Wednesday, 11 March 2009
Quantitative Easing will it work?
March 11, 2009 is a historic day for the United Kingdom and its people! This is the day - for the first time in its history of over 300 hundred years - that the Bank of England has resorted to creating billions of pounds to pump into the system. The question on everyone`s mind now, is will this policy work or is it just one last desparate throw of the dice at a spiralling economy.
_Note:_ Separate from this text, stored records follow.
Relaxed structures: amorphous Ca0.6Zr0.4O1.02N0.25 on GaN

The learned potential PET-MAD made the insulator by melting and quenching. DFT then relaxed each cell, the stacks only partly.

A periodic stack with two interfaces, and hydrogen caps where the channel is cut (Ca30Ga120H18N134O58Zr20), relaxed in r2SCAN:
380
Lattice="9.5674 5.5237 0 -9.5674 5.5237 0 0 0 48.7789" pbc="T T T"
Ga -0.115 5.625 0.049
Ga -3.378 5.67 0.039
Ga 4.79 8.236 0.336
Ga 1.53 2.772 0.39
N 8.02 4.666 0.535
N -3.156 1.822 0.582
N -0.093 1.895 0.645
N 4.786 4.513 0.555
N -7.863 4.673 0.586
N -1.721 4.715 0.627
N 3.195 7.261 0.582
N 0.069 7.461 0.634
N 3.143 1.895 0.722
N -4.814 4.548 0.717
N 1.481 4.637 0.681
N -3.106 7.458 0.708
Ga -7.959 4.615 2.535
Ga 4.794 4.586 2.529
Ga 7.981 4.609 2.511
Ga -3.158 1.824 2.57
Ga -0.038 1.83 2.596
Ga -1.615 4.611 2.563
Ga 1.58 4.627 2.635
Ga 3.166 7.344 2.588
Ga -3.169 7.384 2.615
Ga 0.003 7.389 2.57
Ga -4.787 4.61 2.654
Ga -6.368 7.363 2.655
N 0 0 3.237
N -4.784 2.762 3.237
N -1.595 2.762 3.237
N 1.595 2.762 3.237
N 4.784 2.762 3.237
N -6.378 5.524 3.237
N -3.189 5.524 3.237
N 0 5.524 3.237
N 3.189 5.524 3.237
N 6.378 5.524 3.237
N -1.595 8.286 3.237
N 1.595 8.286 3.237
Ga 0 0 5.194
Ga -4.784 2.762 5.194
Ga -1.595 2.762 5.194
Ga 1.595 2.762 5.194
Ga 4.784 2.762 5.194
Ga -6.378 5.524 5.194
Ga -3.189 5.524 5.194
Ga 0 5.524 5.194
Ga 3.189 5.524 5.194
Ga 6.378 5.524 5.194
Ga -1.595 8.286 5.194
Ga 1.595 8.286 5.194
N -3.189 1.841 5.835
N 0 1.841 5.835
N 3.189 1.841 5.835
N -7.973 4.603 5.835
N -4.784 4.603 5.835
N -1.595 4.603 5.835
N 1.595 4.603 5.835
N 4.784 4.603 5.835
N 7.973 4.603 5.835
N -3.189 7.365 5.835
N 0 7.365 5.835
N 3.189 7.365 5.835
Ga -3.189 1.841 7.792
Ga 0 1.841 7.792
Ga 3.189 1.841 7.792
Ga -7.973 4.603 7.792
Ga -4.784 4.603 7.792
Ga -1.595 4.603 7.792
Ga 1.595 4.603 7.792
Ga 4.784 4.603 7.792
Ga 7.973 4.603 7.792
Ga -3.189 7.365 7.792
Ga 0 7.365 7.792
Ga 3.189 7.365 7.792
N 0 0 8.432
N -4.784 2.762 8.432
N -1.595 2.762 8.432
N 1.595 2.762 8.432
N 4.784 2.762 8.432
N -6.378 5.524 8.432
N -3.189 5.524 8.432
N 0 5.524 8.432
N 3.189 5.524 8.432
N 6.378 5.524 8.432
N -1.595 8.286 8.432
N 1.595 8.286 8.432
Ga 0 0 10.389
Ga -4.784 2.762 10.389
Ga -1.595 2.762 10.389
Ga 1.595 2.762 10.389
Ga 4.784 2.762 10.389
Ga -6.378 5.524 10.389
Ga -3.189 5.524 10.389
Ga 0 5.524 10.389
Ga 3.189 5.524 10.389
Ga 6.378 5.524 10.389
Ga -1.595 8.286 10.389
Ga 1.595 8.286 10.389
N -3.189 1.841 11.029
N 0 1.841 11.029
N 3.189 1.841 11.029
N -7.973 4.603 11.029
N -4.784 4.603 11.029
N -1.595 4.603 11.029
N 1.595 4.603 11.029
N 4.784 4.603 11.029
N 7.973 4.603 11.029
N -3.189 7.365 11.029
N 0 7.365 11.029
N 3.189 7.365 11.029
H -3.189 1.841 12.049
H 0 1.841 12.049
H 3.189 1.841 12.049
H -7.973 4.603 12.049
H -1.595 4.603 12.049
H 4.784 4.603 12.049
H -3.189 7.365 12.049
H 0 7.365 12.049
H 3.189 7.365 12.049
H -3.189 1.841 16.009
H 0 1.841 16.009
H 3.189 1.841 16.009
H -7.973 4.603 16.009
H -1.595 4.603 16.009
H 4.784 4.603 16.009
H -3.189 7.365 16.009
H 0 7.365 16.009
H 3.189 7.365 16.009
N -3.189 1.841 17.029
N 0 1.841 17.029
N 3.189 1.841 17.029
N -7.973 4.603 17.029
N -4.784 4.603 17.029
N -1.595 4.603 17.029
N 1.595 4.603 17.029
N 4.784 4.603 17.029
N 7.973 4.603 17.029
N -3.189 7.365 17.029
N 0 7.365 17.029
N 3.189 7.365 17.029
Ga 0 0 17.669
Ga -4.784 2.762 17.669
Ga -1.595 2.762 17.669
Ga 1.595 2.762 17.669
Ga 4.784 2.762 17.669
Ga -6.378 5.524 17.669
Ga -3.189 5.524 17.669
Ga 0 5.524 17.669
Ga 3.189 5.524 17.669
Ga 6.378 5.524 17.669
Ga -1.595 8.286 17.669
Ga 1.595 8.286 17.669
N 0 0 19.626
N -4.784 2.762 19.626
N -1.595 2.762 19.626
N 1.595 2.762 19.626
N 4.784 2.762 19.626
N -6.378 5.524 19.626
N -3.189 5.524 19.626
N 0 5.524 19.626
N 3.189 5.524 19.626
N 6.378 5.524 19.626
N -1.595 8.286 19.626
N 1.595 8.286 19.626
Ga -3.189 1.841 20.266
Ga 0 1.841 20.266
Ga 3.189 1.841 20.266
Ga -7.973 4.603 20.266
Ga -4.784 4.603 20.266
Ga -1.595 4.603 20.266
Ga 1.595 4.603 20.266
Ga 4.784 4.603 20.266
Ga 7.973 4.603 20.266
Ga -3.189 7.365 20.266
Ga 0 7.365 20.266
Ga 3.189 7.365 20.266
N -3.189 1.841 22.223
N 0 1.841 22.223
N 3.189 1.841 22.223
N -7.973 4.603 22.223
N -4.784 4.603 22.223
N -1.595 4.603 22.223
N 1.595 4.603 22.223
N 4.784 4.603 22.223
N 7.973 4.603 22.223
N -3.189 7.365 22.223
N 0 7.365 22.223
N 3.189 7.365 22.223
Ga 0 0 22.863
Ga -4.784 2.762 22.863
Ga -1.595 2.762 22.863
Ga 1.595 2.762 22.863
Ga 4.784 2.762 22.863
Ga -6.378 5.524 22.863
Ga -3.189 5.524 22.863
Ga 0 5.524 22.863
Ga 3.189 5.524 22.863
Ga 6.378 5.524 22.863
Ga -1.595 8.286 22.863
Ga 1.595 8.286 22.863
N 0 0 24.82
N -4.784 2.762 24.82
N -1.595 2.762 24.82
N 1.595 2.762 24.82
N 4.784 2.762 24.82
N -6.378 5.524 24.82
N -3.189 5.524 24.82
N 0 5.524 24.82
N 3.189 5.524 24.82
N 6.378 5.524 24.82
N -1.595 8.286 24.82
N 1.595 8.286 24.82
Ga 0.021 1.838 25.412
Ga 3.208 1.872 25.423
Ga -4.755 4.584 25.435
Ga -1.601 4.639 25.41
Ga 6.353 7.342 25.424
Ga 1.577 10.105 25.438
Ga 1.604 4.616 25.516
Ga 4.77 4.619 25.54
Ga 3.181 7.345 25.547
Ga -3.19 7.386 25.512
Ga 0.003 7.351 25.534
Ga -1.598 10.109 25.469
N -1.687 4.63 27.344
N 0.009 1.874 27.377
N -7.974 4.608 27.417
N -4.764 4.572 27.392
N 6.378 7.325 27.378
N -6.306 7.383 27.38
N -1.545 10.069 27.388
N 1.599 4.568 27.452
N 4.783 4.662 27.49
N 0.028 7.265 27.509
N 3.182 7.336 27.499
N -3.184 7.418 27.459
Ga -1.626 2.784 27.622
Ga -6.345 5.527 27.642
Ga -0.02 0.022 28.011
Ga 1.657 2.739 28.04
Ga -0.06 5.353 28.137
Ga 6.453 5.49 28.082
Ga -3.236 5.587 28.124
Ga -1.541 8.234 28.149
Ga 4.787 8.244 28.117
Ga 4.815 2.84 28.184
Ga 1.604 8.267 28.19
Ga 3.147 5.496 28.381
O 0.007 0.25 29.806
O 1.827 2.295 29.809
O -0.397 4.702 29.849
O -4.512 2.725 29.891
O 6.917 5.509 29.851
O -3.423 5.736 29.899
O 4.698 3.131 29.99
O -1.362 8.239 30
O 1.617 8.484 29.996
N 2.894 5.35 30.262
Ca -0.218 2.556 30.703
Ca -7.609 5.442 30.879
Ca -3.103 3.938 31.028
Ca 0.774 6.379 30.96
Zr -1.214 10.019 30.975
Zr 2.846 3.389 31.25
Ca 5.262 5.262 31.238
Ca -3.632 7.429 31.305
Ca 3.373 7.864 31.286
O -5.935 6.865 31.889
O -1.854 2.174 32.24
O -2.662 9.421 32.208
O 1.105 3.308 32.347
O -6.68 4.204 32.439
O 0.158 10.588 32.409
O 4.96 6.901 32.757
O 3.995 4.121 32.894
N 1.824 6.806 33.123
N -3.814 4.397 33.282
Zr -5.672 5.519 33.481
Ca 0.266 1.612 33.82
Zr -3.056 2.376 33.764
Ca 1.278 9.031 33.872
Zr 3.45 6.095 33.962
O -4.132 7.064 34.221
Ca 0.431 5.015 34.272
Ca -2.361 8.781 34.313
O -1.232 6.704 34.355
O -7.012 6.992 34.423
O -1.517 3.704 34.588
Zr 3.864 2.948 34.702
Zr -2.715 5.439 34.714
O 2.572 4.527 35.056
O -6.317 4.589 35.288
O 7.106 6.611 35.332
O -0.483 9.436 35.367
N 4.203 7.332 35.529
O 5.455 4.204 35.565
O 0.201 1.459 36.117
O -3.392 4.729 36.47
Zr -5.065 3.633 36.648
O 0.09 5.081 36.605
Zr 5.486 6.185 36.627
Zr 8.73 5.355 36.686
O 3.803 2.394 36.803
Ca -7.308 6.108 36.772
Ca -0.302 7.277 36.819
Ca -1.311 3.278 36.909
Ca 2.087 4.347 37.202
O -2.376 7.69 37.433
Zr 5.575 3.267 37.54
O -3.749 2.275 37.793
O 6.996 5.096 37.834
O 0.542 10.24 37.851
O 4.213 5.062 37.98
O -6.031 4.422 38.161
O -0.708 2.275 38.972
O 0.396 7.291 39.134
O 1.764 4.257 39.412
Ca -5.146 6.203 39.371
Ca 1.7 9.416 39.487
N -4.307 8.449 39.559
O -7.279 6.526 39.748
Ca 6.876 6.866 39.665
Ca -1.821 7.988 39.761
Zr 3.926 4.384 39.97
Zr 0.805 2.257 40.253
Zr 0.462 5.663 40.339
N -1.536 5.943 40.942
O 5.197 5.545 40.966
O -4.716 5.467 41.431
O -2.772 2.704 41.607
O 3.223 3.319 41.672
O 0.458 3.898 41.678
O 1.867 6.257 41.691
N 0.198 1.001 41.772
Zr -2.94 4.683 41.806
O -1.777 9.011 41.855
N 1.429 9.378 41.867
Ca -6.877 5.904 42.182
Ca 5.458 3.43 42.366
Zr -0.357 10.25 42.591
Ca 5.558 6.708 42.82
Zr 2.124 4.452 43.046
Ca -0.752 2.6 43.087
Ca -1.46 7.047 43.111
Zr 1.963 7.832 43.094
O -2.223 4.896 43.662
O 3.797 7.795 43.762
O 4.053 4.739 43.868
O 7.671 5.888 43.876
O 1.338 3.102 44.235
O -3.433 7.781 44.227
N 1.223 6.204 44.444
O -6.694 5.782 44.518
N 0.278 9.076 44.463
Ca -5.471 7.479 45.258
Ca -2.47 9.473 45.324
Ca 3.695 6.207 45.537
Zr -7.961 4.757 45.653
Ca -2.441 5.18 45.86
Zr 0.392 7.448 45.915
Ca -1.549 1.155 45.988
Ca 0.806 4.041 46.127
N -1.616 3.257 46.717
N 0.526 0.411 46.836
O 6.215 5.521 46.786
O -1.452 8.207 46.849
N 1.943 8.448 46.788
O 2.858 4.727 46.992
O -0.26 5.789 46.997
N -4.774 6.471 47.452
Ga -1.642 2.928 48.545
Ga 0.098 0.076 48.633
Ga 6.351 5.491 48.62
Ga 3.14 5.348 48.692
Ga -6.234 5.646 48.691
Ga -4.765 8.122 48.729
Ga -1.534 8.336 48.695
Ga 1.686 8.357 48.679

One thing we do know is that QE already looks to be hurting the saver who has been feeling the pain throughout this crisis.
Gill Montia of the Banking Times:
"Pension experts are expressing alarm at the Government’s plans for quantitative easing.
They are worried about the impact of injection of up to £150 billion of newly created cash into the economy because of the impact this could have on annuities.
In return for a retiree’s pension pot, an annuity provides a regular income based on yields on government bonds or gilts.
Tomorrow, the Bank of England will hand over around £2 billion to banks and other investors in return for UK Government bonds and corporate paper.However, news of the programme immediately impacted on gilt yields which have fallen to record lows.
Nigel Callaghan, of Bristol-base pension adviser, Hargreaves Lansdown, explains that annuity rates have already been falling substantially in the last four or five months.He believes that the initial £75 billion of quantitative easing proposed will further damage prospects for those needing to purchase an annuity.
According to a BBC report, a £100,000 pension pot can currently purchase a joint-life annuity of up to £6,488 a year for a man and woman of 65 with average life expectancy.
The sum is nearly £400 lower than in 2008 and annuity rates look set to fall further as the economy falters."